When I lived in the Bay Area, I commuted to work on Caltrain. It took me about 20 minutes to get home - a perfect amount of time for me to journal about the day's events. In particular, I'd write about what I had enjoyed doing most at work that day and what I'd enjoyed least. Over time, I saw patterns emerge, and I started to get a better sense of what kind of work I wanted to do going forward. In fact, this journaling played a crucial role in my decision to transition to a career in software engineering.
Now that I live in LA, I don't ride Caltrain any more - I either drive or walk to work. While I love the chance to listen to the news or get some exercise during my commute, I miss the routine of journaling. To encourage me to get back into this habit, I'm building an app that will remind me to journal every day and store my responses.
- The app will send me a text message at 5pm every weekday: "What did you enjoy doing most at work today?"

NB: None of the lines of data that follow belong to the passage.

formula  symmetry  case  theory  remark  work function φ [eV]  experiment
(11-20)-oriented A7 antimony surface  -  8.7 Å thick layer  DFT (PBEsol)  -  4.31  Sb (rhombohedral, R-3m): work function = 4.6 eV
(100)-oriented Sc3Pb surface  I4/mmm, no. 139  6.5 Å thick layer  BLYP  -  2.51  -
(111)-oriented Cu3Au-type PtCu3 surface  -  4.3 Å thick layer  DFT (PBE)  -  5.05  -
dinickel germanide (Ni2Ge)  P63/mmc, no. 194  (10-10) slab, 3.4 Å thick layer  DFT (PBEsol)  -  4.64  -
1T-TiTe2  P-3m1  sheet, 3 layers  DFT-LDA  -  5.04  TiTe2 (1T-CdI2 type, P-3m1): work function = 5.5 eV ((001) face, very-low-energy electron diffraction)
WMoSi4  -  (100) film, film thickness ca. 8 Å, Miller indices {001} in the underlying tetragonal lattice, Ge substitution at the outermost Si positions  optB86b-vdW  -  4.60  -
Rh  Fm-3m  (001) surface, 17.2 Å film  DFT (PBE)  -  5.08  Rh (Fm-3m): work function = 4.81 eV (Richardson plot value with fitted A, thermionic emission)
ZrSn2S6  -  substitutional In on the Sn site in a sheet, 1 out of 6  DFT (PBEsol)  -  6.72  -
TaWMo  P3m1  (11-20) surface, 11.3 Å film  DFT (PBEsol)  -  4.73  -
(100)-oriented Ag3Sn surface  Pmmn, no. 59  4.8 Å thick layer  DFT (PBEsol)  -  4.44  -
TaMo  -  (010) film, ~14 Å thick ({110} of the parent cubic lattice), outermost Ta replaced by W  BLYP  -  4.24  -
indium(III) antimonide (InSb)  -  (100) film, ~12 Å thick  r2SCAN meta-GGA  -  4.47  -
W2SnMoS6Se2  -  sheet  DFT (PBE)  doubtful  5.56  -
Co2NiSi6  I4/mmm  (100) surface, 3.8 Å film  DFT (PBE)  -  4.71  -
(110)-oriented CoNiSi2 surface  Pmm2, no. 25  8.6 Å thick layer  r2SCAN meta-GGA  doubtful  4.95  -
(110)-oriented RuCoZnGe surface  F-43m, no. 216  8.2 Å thick layer  DFT (PBEsol)  -  4.85  -
MoSn2S6  R-3, no. 148  sheet, N = 2 layers  rev-vdW-DF2  doubtful: the cells may differ in a second way, such as a distortion that only some of them made, so their differences needn't come from the stated change  6.04  -
(010)-oriented WMoGeSi3 surface  Amm2, no. 38  4.6 Å thick layer  DFT (PBEsol)  -  4.48  -
CoSi2  -  (111) film, about 12 Å thick, with V for the outermost Si  revPBE  -  3.17  -
CoC2N2S2  C2/m, no. 12  sheet, N = 3 layers  rVV10  -  4.95  -
MnP-type PdSi  Pnma  (001) surface, 15.2 Å film  DFT-LDA  -  4.86  -
(100)-oriented CoNiSi4 surface  C2/m, no. 12  12.3 Å thick layer  DFT-LDA  -  5.03  -
LiAg2  -  (001) film, thickness ≈ 14 Å, indexed as {0001} in the underlying hexagonal cell  DFT (PBEsol)  -  4.06  -
ZrSnSe4  P2/m, no. 10  sheet, 1L  DFT-LDA  -  5.96  -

First-principles data

TaMoN<sub>2</sub> (10-10) surface (P-3m1, trigonal), film 7.5 angstroms in thickness; vdW-DF; calculated energy band gap: 0.0 eV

DFT results

DFT (LDA) predicts that the (10-10) surface of Mg3PdAl3Ge2 in P-62m (11.7 Å film) (remark: doubtful: it includes the strain energy of another functional's geometry) has a surface energy γ of 1.0 J m-2.
GAM gives the (11-20) surface of KLuO2 in R-3m (10.1 Å film) (remark: doubtful: it includes the strain energy of another functional's geometry) a surface energy γ of 1.1 J m-2.
HISS predicts that BaAu$_{5}$ (10$\bar{1}$0) in P6/mmm, no. 191 (film thickness 8.0 Å) (remark: doubtful: it includes the strain energy of another functional's geometry) has a surface energy γ of 1.0 J m-2.
r2SCAN+D3(BJ)-ATM gives Lu$_{2}$ZrO$_{5}$ (110) in Cmcm, no. 63 (film thickness 7.6 Å) a surface energy γ of 1.1 J m-2.
LAK gives francium astatide (110) in Pm$\bar{3}$m, no. 221 (film thickness 16.5 Å) (remark: doubtful: it includes the strain energy of another functional's geometry) a surface energy γ of 0.2 J m-2.
HSEsol predicts that the (001) surface of CsAgCl2 in P4/nmm (9.7 Å film) (remark: doubtful: it includes the strain energy of another functional's geometry) has a surface energy γ of 0.1 J m-2.
DFT (r2SCAN) predicts that Sc$_{3}$GeS$_{2}$ (11$\bar{2}$0) in P$\bar{3}$m1, no. 164 (film thickness 7.4 Å) has a surface energy γ of 1.3 J m-2.
DFT (r2SCAN) gives BeHg$_{4}$Te$_{5}$ (010) in Cm, no. 8 (film thickness 8.9 Å) a surface energy γ of 0.1 J m-2.
DFT-PBEsol gives the (100) surface of TaMo3CN in Imm2 (8.5 Å film) a surface energy γ of 2.3 J m-2.
DFT (r2SCAN) predicts that Y$_{4}$CuIn (010) in P2$_{1}$/m, no. 11 (film thickness 3.5 Å) has a surface energy γ of 1.2 J m-2.
r2SCAN+rVV10 predicts that the (100) surface of CoNi3Al3 in Imm2 (6.6 Å film) (remark: doubtful: it includes the strain energy of another functional's geometry) has a surface energy γ of 2.3 J m-2.
BEEF-vdW gives CoNiZn$_{2}$ (110) in Fm$\bar{3}$m, no. 225 (film thickness 4.0 Å) (remark: doubtful: it includes the strain energy of another functional's geometry) a surface energy γ of 1.4 J m-2.
MACE-MPA-0 (machine-learned potential) gives the (11-20) surface of Na2ScO6I in R-3 (5.5 Å film) a surface energy γ of 1.0 J m-2.
r2SCAN+rVV10 predicts that the (100) surface of Fe2Ni5 in C2/c (10.9 Å film) (remark: doubtful: it includes the strain energy of another functional's geometry) has a surface energy γ of 2.9 J m-2.
r2SCAN-L gives Cd$_{5}$ZnS$_{2}$Se$_{4}$ (10$\bar{1}$0) in P31m, no. 157 (film thickness 18.9 Å) (remark: doubtful: it includes the strain energy of another functional's geometry) a surface energy γ of 0.4 J m-2.
MACE-MPA-0 (machine-learned potential) gives the (10-10) surface of Y3CoAl3Sn2 in P-62m (6.2 Å film) a surface energy γ of 1.0 J m-2.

hybrid DFT (HSE06) gives Fr2TlInCl6 (Fm-3m, #225) a ΔH_f of -1.6 eV/atom.

BEEF-vdW predicts that ordered BaGa2Te1.5Se2.5 (Pm, #6) has a CBM effective mass of 0.36 m0.

DFT (PBEsol) gives Au2GeSSe2 (Cmc2_1, #36) an atomic volume of 26 A^3/atom.

PET-OMat-S (machine-learned potential) gives Hg6S3Se2Te (P-4m2, #115) (remark: without LO-TO splitting) an ω_max(Γ) of 219 cm-1.

DFT (PBEsol) predicts that LuBiO3 (R-3, #148) (fixed LaBiO3 cell) has a calculated band-gap energy of 2.8 eV.

DFT (r2SCAN) gives CdPbTeO6 (P312) a CBM effective mass of 0.22 m0.

r2SCAN0+SOC gives HfPbSi2O8 (I-4m2, #119) a calculated min. direct gap of 4.446 eV.

Experiment gives CaN6 (Fddd) a = 5.954, b = 11.036, c = 11.331 Å (single crystal, single-crystal X-ray diffraction, on the paper's own axes) and a density of 2.2 g/cm³. DFT (r2SCAN) predicts that CaN6 (Fddd, #70) has an a-axis lattice constant of 5.909 Å, a cell parameter along the b axis of 11.05 Å, a unit-cell parameter c of 11.28 Å, a ρ of 2.239 g/cm^3 and an avg. NN distance r_NN of 1.364 Å.

OFR2 gives NiSn2 (Fm-3m, #225) a ΔH_f of -0.2 eV/atom.

DFT (PBEsol) predicts that TiTaW4 (Cmmm, #65) has a lowest zone-centre optic mode frequency (negative when imaginary) of 143.8 cm-1, an e-ph coupling constant of 0.320 and an electron mean free path at 300 K of 12.42 nm.

hybrid DFT (HSE06) predicts that SrIn2O4 (P2_1/m, #11) has a ΔH_f of -2.0 eV/atom.

DFT (r2SCAN) predicts that LiYTe2 (P4/mmm, #123) has a calculated min. direct gap of 0.187 eV.

GFN1-xTB (tight binding) gives wurtzite GaAs (applied [0001]–[11-20] shear of +4.5%) a lowest zone-centre optic mode frequency (negative when imaginary) of 47.13 cm-1.

hybrid DFT (HSE06) predicts that ordered Ga0.5Al1.5NSb (P3m1, #156) (remark: doubtful: it includes the strain energy of another functional's geometry) has a ΔH_f of -0.3 eV/atom.

In experiments on MgSiN2 (Pna21), the smallest direct gap is 6.35 eV (film, optical transmittance). DFT (r2SCAN) gives chalcopyrite MgSiN2 (I-42d) (+3% uniaxial strain along [110]) a calculated min. direct gap of 4.253 eV.

DFT (PBEsol) predicts that LaBiAl2O6 (R3) (+3% biaxial strain in the (0001) plane, other dimensions held) (remark: doubtful) has an extraordinary minus ordinary refractive index of -0.049.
First-principles data

compound & symmetry & system & method & remark & ballistic electrical conductance per unit width with a rigid -0.2 eV shift of the Fermi level [G₀/nm] & ballistic electrical conductance per unit width with a rigid -0.1 eV shift of the Fermi level [G₀/nm] & ballistic electrical conductance per unit width with a rigid +0.1 eV shift of the Fermi level [G₀/nm] & ballistic electrical conductance per unit width with a rigid +0.2 eV shift of the Fermi level [G₀/nm] \\
\hline
Al & Fm-3m & free-standing 0.42 nm thick (110) film, 3 atomic layers, 300 K, current along [001] & PBEsol on rescaled r2SCAN geometries & not checked against measurements & 6.71 & 6.71 & 6.80 & 7.10 \\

Calculated properties

Formula  Space group  System  Method  Remark  Result
WSi2  I4/mmm  Ta migration by the vacancy mechanism, on W's site, paired with a vacancy of W  DFT-r2SCAN  a structure wasn't relaxed in its final electronic state  Bader charge of Ta (at the transition state) 0.83 e; magnetic moment of Ta (at the transition state) 0.0 μB; relaxation volume (at the transition state) 9.9 Å³; shortest Ta-Si distance (at the transition state) 2.58 Å; shortest Ta-W distance (at the transition state) 3.19 Å
aqueous cleavage of the As-O bond of As(OH)2-OAs(OH)2 (a cluster model of the native oxide of a III-V compound of As) by acid hydrolysis with H3O⁺  -  3 additional explicit water molecules, 1 M etchant, associative mechanism  ωB97M-V/SMD//B3LYP-D4  this method missed its lab check; probably too high, as the hydronium must stay beside the bond  electronic energy of the reactant complex relative to the separated reactants -49.7 kJ/mol; electronic energy of the first transition state relative to the separated reactants (As-O forms) -3.1 kJ/mol; electronic energy of the intermediate relative to the separated reactants (adduct) -9.1 kJ/mol; electronic energy of the second transition state relative to the separated reactants (As-O breaks and H transfer) -6.1 kJ/mol; electronic energy of the product complex relative to the separated reactants -46.6 kJ/mol
HfZrO$_{4}$  P$\bar{1}$  substitutional H impurity at the O site, ordered alloy, host site 2i (neighbors: 1 × Hf, 2 × Zr, 1 × O, ⟨d⟩ = 2.20 Å)  DD-RSH-CAM  -  distance from the H atom to its nearest neighbour, Zr (charge +1) 2.13 Å; displacement of the H atom from the lattice site (charge +1) 0.05 Å; distance from the H atom to its nearest neighbour, Zr (charge 0) 2.11 Å; displacement of the H atom from the lattice site (charge 0) 0.11 Å; distance from the H atom to its nearest neighbour, Hf (charge -1) 2.02 Å; displacement of the H atom from the lattice site (charge -1) 0.56 Å
β-Si$_{3}$N$_{4}$(0001) with 6.0 NH$_{2}$/nm² and 6.0 NH/nm²  -  band of the antisymmetric Si-N stretch of NH bonded to two Si (one mode per cell) at the reacting site after the step N-H* + SiMe2(NMe2)2 → N-SiMe(NMe2)2* + CH4, supercell cross-section 1.5 nm²  r2SCAN+rVV10  not checked against measurements; the product may have lower forms  infrared intensity (per cell, field normal to the surface) 110 km/mol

- I will be able to respond to this text message, and the app will save my response.
- If I respond, the app will send me a second text message: "What did you enjoy doing least at work today?"
- I will be able to respond to this message and save that response too.
- I will be able to go to a website to see a record of my previous responses.
- Any user will be able to create an account on the app. Users will be able to see only their own responses - not anybody else's.
- Every Saturday (or perhaps on Monday mornings), the app will email users a summary of their responses for the previous week.
- The weekly summary will include word clouds to show the terms most commonly used in the user's positive and negative responses.
- The app will invite users to respond to this weekly summary and save their responses.
- The app will look for patterns within each user's responses (perhaps via natural language processing) and surface these trends in some way.
- The app will look for patterns across different user's responses and surface them in some way.
- Users will be able to choose to receive and send messages via Slack or email rather than SMS.